### Task goal
The lines from the start of the data through the line with "Ru 7.712 4.035 11.734" are to be returned verbatim; all later lines are to be omitted.

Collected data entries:
Ru 5.605 7.662 5.376
Ru 2.952 8.174 5.379
Ru 0.303 8.688 5.387
Ru -2.357 9.203 5.379
Ru -5.016 9.703 5.393
Ru 4.715 10.227 5.392
Ru 1.485 0.51 7.517
Ru 11.208 1.035 7.517
Ru 8.554 1.537 7.531
Ru 5.894 2.046 7.524
Ru 3.247 2.558 7.531
Ru 0.591 3.08 7.511
Ru 7.674 4.085 7.524
Ru 5.018 4.606 7.524
Ru 2.361 5.11 7.539
Ru -0.305 5.624 7.526
Ru -2.953 6.134 7.538
Ru 6.785 6.643 7.531
Ru 1.479 7.658 7.526
Ru -1.175 8.187 7.526
Ru -3.827 8.681 7.51
Ru 5.892 9.193 7.517
Ru 3.233 9.707 7.51
Ru 0.59 10.224 7.539
Ru 4.133 0.006 7.55
Ru 10.321 3.58 7.55
Ru 4.131 7.152 7.55
Ru 8.267 -0.001 9.615
Ru 0.325 1.607 9.645
Ru 2.06 3.575 9.615
Ru -4.131 7.163 9.615
Ru -4.968 9.65 9.644
Ru 4.643 10.213 9.644
Ru 5.607 0.505 9.661
Ru 2.981 1.039 9.654
Ru 10.004 2.065 9.654
Ru 7.362 2.54 9.66
Ru 4.713 3.089 9.66
Ru -0.591 4.08 9.662
Ru 9.153 4.606 9.661
Ru 6.513 5.109 9.66
Ru 3.828 5.626 9.661
Ru 1.167 6.115 9.659
Ru -1.485 6.666 9.659
Ru 5.603 7.634 9.654
Ru 2.961 8.184 9.662
Ru 0.318 8.688 9.659
Ru -2.369 9.207 9.662
C 0 0.002 10.892
Ru 5.832 2.04 11.735
Ru 7.712 4.035 11.734
Ru 5.043 4.665 11.735
Ru -0.368 5.616 11.731
Ru 1.518 7.61 11.73
Ru -1.152 8.246 11.731
Ru 8.52 1.532 11.759
Ru 3.26 2.589 11.759
Ru 0.605 3.12 11.778
Ru -2.069 3.604 11.812
Ru 2.335 5.104 11.764
Ru -2.945 6.16 11.764
Ru 6.805 6.617 11.759
Ru 4.111 7.141 11.812
Ru -3.801 8.65 11.778
Ru 3.194 9.7 11.778
Ru 0.609 10.206 11.764
Ru -2.042 10.725 11.813
Ru 1.629 0.484 11.877
Ru 11.159 1.173 11.877
Ru 5.797 9.083 11.879
Ru 8.259 0.005 14.022
Ru 2.072 3.573 14.022
Ru 8.255 7.147 14.022
Ru 3.848 1.532 14.079
Ru 6.559 2.026 14.11
Ru 9.139 2.563 14.079
Ru -0.607 3.037 14.075
Ru 4.673 4.034 14.11
Ru 7.353 4.662 14.11
Ru -2.342 5.107 14.078
Ru 0.363 5.601 14.111
Ru 2.942 6.146 14.078
Ru 5.599 6.628 14.079
Ru -1.524 7.612 14.11
Ru 1.16 8.24 14.111
Ru 3.865 8.683 14.075
Ru -3.259 9.733 14.076
Ru -0.6 10.201 14.078
Ru 10.861 0.459 14.177
Ru 1.165 1.091 14.178
Ru 6.561 9.171 14.178
Ru 6.785 0.497 16.183
Ru 9.422 1.025 16.198
Ru -0.321 1.538 16.215
Ru 2.375 2.056 16.199
Ru 5.026 2.536 16.179
Ru 7.681 3.081 16.179
Ru -2.064 3.575 16.222
Ru 0.591 4.075 16.186
Ru 3.236 4.603 16.183
Ru 5.881 5.108 16.18
Ru 8.566 5.624 16.182
Ru -1.171 6.113 16.177
Ru 1.486 6.657 16.177
Ru 4.13 7.153 16.222
Ru 6.791 7.643 16.199
Ru -2.959 8.178 16.185
Ru -0.315 8.686 16.177
Ru 2.368 9.203 16.185
Ru 5.022 9.681 16.214
Ru -4.702 10.237 16.214
Ru -2.066 10.728 16.222
Ru 10.909 0.502 18.333
Ru 1.177 1.028 18.333
Ru 3.837 1.528 18.31
Ru 6.496 2.042 18.317
Ru 9.147 2.555 18.31
Ru -0.594 3.071 18.315
Ru 2.065 3.58 18.295
Ru 4.716 4.08 18.317
Ru 7.372 4.602 18.317
Ru -2.362 5.107 18.307
Ru 0.3 5.619 18.317
Ru 2.951 6.129 18.307
Ru 5.601 6.64 18.311
Ru -4.127 7.149 18.295
Ru -1.479 7.657 18.317
Ru 1.176 8.179 18.317
Ru 3.829 8.679 18.314
Ru 6.498 9.193 18.333
Ru -3.239 9.705 18.314
Ru -0.592 10.219 18.308
Ru 2.06 10.727 18.295
Ru 6.786 0.508 20.466
Ru 9.436 1.023 20.468
Ru -0.303 1.534 20.461
Ru 2.364 2.046 20.468
Ru 5.019 2.548 20.456
Ru 7.674 3.071 20.456
Ru 10.325 3.576 20.484
Ru 0.591 4.086 20.468
Ru 3.243 4.599 20.467
Ru 5.894 5.109 20.456
Ru 8.557 5.621 20.467
Ru -1.177 6.126 20.455
Ru 1.478 6.647 20.455
Ru 4.13 7.152 20.485
Ru 6.787 7.659 20.467
Ru -2.952 8.175 20.469
Ru -0.301 8.686 20.455
Ru 2.36 9.198 20.469
Ru 5.017 9.701 20.461
Ru -4.715 10.225 20.461
Ru -2.065 10.73 20.485
Ru 2.065 3.576 22.549
Ru 8.261 7.152 22.549
Ru 2.064 10.73 22.549
Ru 10.905 0.493 22.592
Ru 1.17 1.038 22.592
Ru 3.827 1.526 22.591
Ru 6.509 2.042 22.591
Ru 9.154 2.55 22.591
Ru -0.593 3.075 22.59
Ru 4.709 4.071 22.591
Ru 7.366 4.615 22.591
Ru -2.369 5.103 22.59
Ru 0.313 5.62 22.591
Ru 2.958 6.127 22.59
Ru 5.604 6.651 22.591
Ru -1.486 7.647 22.591
Ru 1.169 8.192 22.591
Ru 3.826 8.679 22.59
Ru 6.51 9.196 22.592
Ru -3.236 9.705 22.591
Ru -0.592 10.229 22.59

A periodic cell (CRu252), relaxed in r2SCAN with the first 42 atoms held:
253
Lattice="12.3917 0 0 -6.1959 10.7316 0 0 0 25.8435" pbc="T T T"
Ru 8.261 0 1.094
Ru 2.065 3.577 1.094
Ru -4.131 7.154 1.094
Ru 5.596 0.525 1.155
Ru 2.943 1.006 1.155
Ru 0.365 1.547 1.186
Ru 10.049 2.046 1.155
Ru 7.354 2.487 1.186
Ru 4.674 3.119 1.186
Ru -0.6 4.102 1.155
Ru 9.139 4.584 1.155
Ru 6.561 5.124 1.186
Ru 3.853 5.623 1.155
Ru 1.158 6.065 1.186
Ru -1.523 6.697 1.186
Ru 5.596 7.679 1.155
Ru 2.943 8.161 1.155
Ru 0.365 8.702 1.186
Ru -2.343 9.2 1.155
Ru -5.039 9.642 1.186
Ru 4.674 10.274 1.186
Ru 4.131 0 24.749
Ru 6.796 0.525 24.688
Ru 9.449 1.006 24.688
Ru -0.365 1.547 24.658
Ru 2.343 2.046 24.688
Ru 5.038 2.487 24.658
Ru 7.718 3.119 24.658
Ru -2.065 3.577 24.749
Ru 0.6 4.102 24.688
Ru 3.253 4.584 24.688
Ru 5.831 5.124 24.658
Ru 8.539 5.623 24.688
Ru -1.158 6.065 24.658
Ru 1.522 6.697 24.658
Ru 4.131 7.154 24.749
Ru 6.796 7.679 24.688
Ru -2.943 8.161 24.688
Ru -0.365 8.702 24.658
Ru 2.343 9.2 24.688
Ru 5.038 9.642 24.658
Ru -4.674 10.274 24.658
Ru 11.222 1.041 3.25
Ru 4.131 0.001 3.294
Ru 1.487 0.497 3.257
Ru 8.565 1.528 3.254
Ru 5.883 2.045 3.252
Ru 3.237 2.552 3.255

Relaxed structures: ZnCr2O4

In ZnCr2O4, one O atom in 16 was replaced by N, F or P. All runs used one cell of 28 atoms, in which the atoms and the lattice relaxed.

ZnCr2O4 (I41/amd), spin-polarized, relaxed in r2SCAN:
{"group": "I4_1/amd", "origin": 2, "cell": {"a": 5.904, "c": 8.251}, "sites": [["Cr", "8d", 0, 0, 0.5], ["O", "16h", 0, 0.0243, 0.2592], ["Zn", "4a", 0, 0.25, 0.875]]}

N substituting for O in ZnCr2O4 (I41/amd), 1 in 16, spin-polarized, relaxed in r2SCAN:
28
Lattice="0.0147 4.1831 4.1831 0 4.1656 -4.1656 -8.2323 -0.0146 -0.0146" pbc="T T T"
O -3.006 3.022 -3.025
Zn -6.155 2.101 -2.064
O -7.12 5.291 -1.151
O -3.006 1.141 -1.144
O -1.096 3.019 -1.147
Cr -3.092 3.124 -1.042
Cr -5.155 5.277 -1.026
O -5.06 3.238 -0.927
O -3.168 5.105 -0.933
Zn -0.008 4.168 0.002
O -0.952 0.939 0.939
O -3.168 3.232 0.939
O -7.259 7.388 0.935
Cr -7.196 1.019 1.019
O -5.073 5.121 0.955
O -5.222 1.145 1.145
O -7.12 3.015 1.125
Cr -5.155 3.14 1.111
Cr -3.084 5.22 1.054
Cr -1.015 7.301 1.051
O -1.096 5.316 1.15
Zn -2.066 2.085 2.085
N -5.111 2.975 2.975
Cr -7.184 3.111 3.111
Cr -1.015 5.217 3.136
O -0.941 3.231 3.231
O -7.259 5.101 3.223
Zn -4.134 4.165 4.165

F substituting for O in ZnCr2O4 (I41/amd), 1 in 16, spin-polarized, relaxed in r2SCAN:
28
Lattice="-0.019 4.1955 4.1955 0 4.2084 -4.2084 -8.2819 0.0189 0.0189" pbc="T T T"
O -7.334 3.285 -3.244
Cr -1.03 3.153 -3.148
O -1.106 3.047 -1.161
Cr -1.03 1.06 -1.056
Cr -3.111 3.145 -1.063
Cr -5.197 5.182 -1.063
O -7.201 5.403 -1.139
O -5.08 3.17 -1.038
O -3.179 5.141 -0.961
O -7.334 0.964 -0.924
Zn -0.012 4.205 -0.004
Zn -4 0.159 0.159
O -0.973 0.94 0.94
O -3.179 3.248 0.933
O -5.106 5.133 0.925
Cr -5.197 3.145 0.973
Cr -3.122 5.237 1.029
Cr -7.262 1.078 1.078
O -1.121 5.358 1.15
O -3.032 7.239 1.141
O -5.273 1.18 1.18
O -7.201 3.07 1.195
Zn -6.243 6.258 2.05
Zn -2.085 2.092 2.092
O -3.032 5.35 3.03
Cr -7.338 3.177 3.177
F -5.284 3.213 3.213
O -0.991 3.249 3.249

P substituting for O in ZnCr2O4 (I41/amd), 1 in 16, spin-polarized, relaxed in r2SCAN:
28
Lattice="0.0492 4.2382 4.2382 0 4.2266 -4.2266 -8.3373 -0.049 -0.049" pbc="T T T"
O -2.975 3.044 -3.03
O -2.975 1.197 -1.183
O -1.079 3.039 -1.188
O -7.251 5.313 -1.231
O -5.094 3.174 -1.052
Cr -3.086 3.154 -1.072
Cr -5.266 5.208 -1.066
O -3.193 5.129 -0.966
Zn -0.022 4.208 -0.018
Zn -3.899 0.267 0.267
O -0.977 0.93 0.93
O -3.193 3.26 0.902
O -5.124 5.121 0.894
O -7.343 7.446 0.887
Cr -7.31 0.983 0.983
Cr -5.266 3.16 0.981
Cr -3.104 5.265 1.038
O -7.251 2.995 1.086
Cr -0.98 7.382 1.053
O -5.329 1.185 1.185
O -1.096 5.378 1.151
Zn -2.102 2.111 2.111
Zn -6.202 6.291 2.064
Cr -7.364 3.094 3.094
P -5.01 3.181 3.181
O -7.343 5.114 3.22
Cr -0.98 5.28 3.155
O -1.003 3.271 3.271

P substituting for O in ZnCr2O4 (I41/amd), 1 in 16, spin-polarized, relaxed in PBE:
28
Lattice="0.0529 4.2786 4.2786 0 4.2573 -4.2573 -8.3779 -0.0529 -0.0529" pbc="T T T"
O -2.987 3.059 -3.05
O -2.987 1.207 -1.199
O -1.078 3.052 -1.205
O -7.284 5.361 -1.241
O -5.113 3.205 -1.052
Cr -3.097 3.176 -1.081
Cr -5.294 5.255 -1.07
O -3.206 5.16 -0.962
Zn -0.024 4.241 -0.017
Zn -3.935 0.252 0.252
O -0.984 0.932 0.932
O -3.206 3.295 0.903
O -5.149 5.161 0.904
O -7.373 7.515 0.903
Cr -7.347 0.99 0.99
Cr -5.294 3.188 0.998
O -7.284 3.016 1.104
Cr -3.114 5.307 1.05
Cr -0.976 7.444 1.062
O -5.354 1.201 1.201
O -1.094 5.428 1.171
Zn -2.121 2.132 2.132
Zn -6.221 6.349 2.092
Cr -7.378 3.124 3.124
P -5.048 3.198 3.198
Cr -0.976 5.319 3.187
O -1.011 3.309 3.309
O -7.373 5.16 3.258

### Result below
Ru 5.605 7.662 5.376
Ru 2.952 8.174 5.379
Ru 0.303 8.688 5.387
Ru -2.357 9.203 5.379
Ru -5.016 9.703 5.393
Ru 4.715 10.227 5.392
Ru 1.485 0.51 7.517
Ru 11.208 1.035 7.517
Ru 8.554 1.537 7.531
Ru 5.894 2.046 7.524
Ru 3.247 2.558 7.531
Ru 0.591 3.08 7.511
Ru 7.674 4.085 7.524
Ru 5.018 4.606 7.524
Ru 2.361 5.11 7.539
Ru -0.305 5.624 7.526
Ru -2.953 6.134 7.538
Ru 6.785 6.643 7.531
Ru 1.479 7.658 7.526
Ru -1.175 8.187 7.526
Ru -3.827 8.681 7.51
Ru 5.892 9.193 7.517
Ru 3.233 9.707 7.51
Ru 0.59 10.224 7.539
Ru 4.133 0.006 7.55
Ru 10.321 3.58 7.55
Ru 4.131 7.152 7.55
Ru 8.267 -0.001 9.615
Ru 0.325 1.607 9.645
Ru 2.06 3.575 9.615
Ru -4.131 7.163 9.615
Ru -4.968 9.65 9.644
Ru 4.643 10.213 9.644
Ru 5.607 0.505 9.661
Ru 2.981 1.039 9.654
Ru 10.004 2.065 9.654
Ru 7.362 2.54 9.66
Ru 4.713 3.089 9.66
Ru -0.591 4.08 9.662
Ru 9.153 4.606 9.661
Ru 6.513 5.109 9.66
Ru 3.828 5.626 9.661
Ru 1.167 6.115 9.659
Ru -1.485 6.666 9.659
Ru 5.603 7.634 9.654
Ru 2.961 8.184 9.662
Ru 0.318 8.688 9.659
Ru -2.369 9.207 9.662
C 0 0.002 10.892
Ru 5.832 2.04 11.735
Ru 7.712 4.035 11.734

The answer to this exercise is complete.